Mayors & Schools

The Economist:

As Mr Bloomberg campaigned for mayor in 2001, it was clear that New York’s school board was failing its 1.1m students. The board, removed from the city’s budget process, had little control over school finances. The consequences were dire. Many high schools were losing more than half their students before graduation. Mr Bloomberg promised change.
With the central school-board disbanded, the mayor got to work. He appointed as his education “chancellor” Joel Klein, a former top trust-buster at the federal Department of Justice. Together, they dissolved the city’s 32 school districts and replaced them with ten regions. They chose a uniform curriculum for reading, writing and maths. And they began to close large high schools and open small ones in their place. Mr Bloomberg set up 15 small high schools in 2002, and got money from the Bill & Melinda Gates Foundation in 2003 to help open 169 more.
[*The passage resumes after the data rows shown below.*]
Formula; Method; Remark; Result
amorphous O61Sc39 oxide; ML-r²SCAN; a learned potential made the glass; estimated electronic band gap taking tail states into account 3.19 eV
amorphous As₁₂Te₄₇Si₄₁; ML-HSE; a learned potential made the glass; estimated Eg (without band tails) 1.73 eV
amorphous Si₁₀As₆Se₆₀Te₂₄; ML-HSE; a learned potential made the glass; estimated Eg (without band tails) 1.87 eV
amorphous 81.7SiO₂–12.4Al₂O₃–5.9La₂O₃ (mol%); ML-r²SCAN; a learned potential made the glass; estimated electronic band gap taking tail states into account 4.39 eV
amorphous Sb51Mg27Y22 oxide; ML-r²SCAN; a learned potential made the glass; estimated electronic band gap taking tail states into account 3.07 eV
amorphous S48Sc42Mg10 oxide; ML-HSE; a learned potential made the glass; estimated electronic band gap taking tail states into account 5.44 eV
amorphous Al57Si36Y7 oxide; ML-r²SCAN; a learned potential made the glass; estimated electronic band gap taking tail states into account 4.46 eV
a-Si0.75Ta0.25O1.13N0.66; ML-HSE; a learned potential made the glass; estimated electronic band gap taking tail states into account 3.27 eV
amorphous Al₀.₅₁Si₀.₃₂Sc₀.₁Ti₀.₀₇O₁.₀₃₂N₀.₄₄₂; ML-HSE; a learned potential made the glass; estimated electronic band gap taking tail states into account 3.60 eV
amorphous Ge₀.₇₃Ta₀.₂₇O₁.₉₇₉N₀.₁₀₄; ML-r²SCAN; a learned potential made the glass; estimated electronic band gap taking tail states into account 3.39 eV
amorphous As₁₇S₁₂Te₆₂Se₉; ML-HSE; a learned potential made the glass; estimated Eg (without band tails) 1.37 eV
amorphous 89.5SiO₂–10.5Sc₂O₃ (mol%); ML-r²SCAN; a learned potential made the glass; estimated electronic band gap taking tail states into account 4.50 eV
amorphous Ge₁₃As₆S₆₆Se₁₅; ML-r2SCAN+D3; a learned potential made the glass; estimated Eg (without band tails) 2.22 eV
amorphous As₁₈Ga₄Ge₄Se₇₄; ML-r2SCAN+D3; a learned potential made the glass; estimated Eg (without band tails) 1.58 eV
amorphous Si72Mg28 oxynitride with 32% N; ML-r²SCAN; a learned potential made the glass; estimated electronic band gap taking tail states into account 3.45 eV
amorphous Si73Al27 oxide; ML-HSE; a learned potential made the glass; estimated electronic band gap taking tail states into account 6.00 eV
amorphous Si₄₂Se₃₈S₂₀; ML-r2SCAN+D3; a learned potential made the glass; estimated Eg (without band tails) 2.30 eV
amorphous 88.9SiO₂–7.8Sc₂O₃–3.3Ta₂O₅ (mol%); ML-HSE; a learned potential made the glass; estimated electronic band gap taking tail states into account 5.65 eV
amorphous 96SiO₂–4MgO (mol%); ML-r²SCAN; a learned potential made the glass; estimated electronic band gap taking tail states into account 5.04 eV
amorphous Si₀.₇₃Sc₀.₂₇O₁.₁₇₈N₀.₄₅₈; ML-r²SCAN; a learned potential made the glass; estimated electronic band gap taking tail states into account 3.25 eV
amorphous 63.9SiO₂–18.4Y₂O₃–17.7La₂O₃ (mol%); ML-r²SCAN; a learned potential made the glass; estimated electronic band gap taking tail states into account 4.55 eV
amorphous 68.8Ga₂O₃–14.7La₂O₃–16.5TiO₂ (mol%); ML-r²SCAN; a learned potential made the glass; estimated electronic band gap taking tail states into account 3.40 eV
amorphous Sb₁₀Si₁₅S₅₉Te₁₆; ML-r2SCAN+D3; a learned potential made the glass; estimated Eg (without band tails) 1.67 eV
amorphous Si₁₈Sb₉Se₅₃Te₂₀; ML-HSE; a learned potential made the glass; estimated Eg (without band tails) 2.05 eV
amorphous As₆Ge₁₁Si₆Se₇₇; ML-HSE; a learned potential made the glass; estimated Eg (without band tails) 2.40 eV
amorphous As23Si15Ga15Te28Se19; ML-HSE; a learned potential made the glass; estimated Eg (without band tails) 1.83 eV
amorphous 87.6SiO₂–12.4La₂O₃ (mol%); ML-r²SCAN; a learned potential made the glass; estimated electronic band gap taking tail states into account 4.52 eV
amorphous Ge29Ta13Se50Te8; ML-HSE; a learned potential made the glass; estimated Eg (without band tails) 1.92 eV
amorphous Si₀.₇₇Y₀.₁₉Al₀.₀₄O₁.₅₁₅N₀.₂₄₇; ML-r²SCAN; a learned potential made the glass; estimated electronic band gap taking tail states into account 3.94 eV
amorphous Sr38Si27Ti21Mg14 oxide; ML-r²SCAN; a learned potential made the glass; estimated electronic band gap taking tail states into account 3.63 eV
amorphous Si75Al15La10 oxide; ML-HSE; a learned potential made the glass; estimated electronic band gap taking tail states into account 5.79 eV
amorphous Ge₁₇Ga₁₀S₇₃; ML-HSE; a learned potential made the glass; estimated Eg (without band tails) 2.75 eV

Two years after seizing control, Messrs Bloomberg and Klein began a push to give more power to certain schools. Management scholars such as William Ouchi, of the University of California, Los Angeles, argued that decentralisation had saved American businesses; it could save schools too. In 2004, New York began opening schools where principals have more control over everything from budgets to staffing. If a principal does not meet the mayor’s targets, he can be fired. Last spring, 322 principals, a fifth of the total, joined this “empowerment” programme.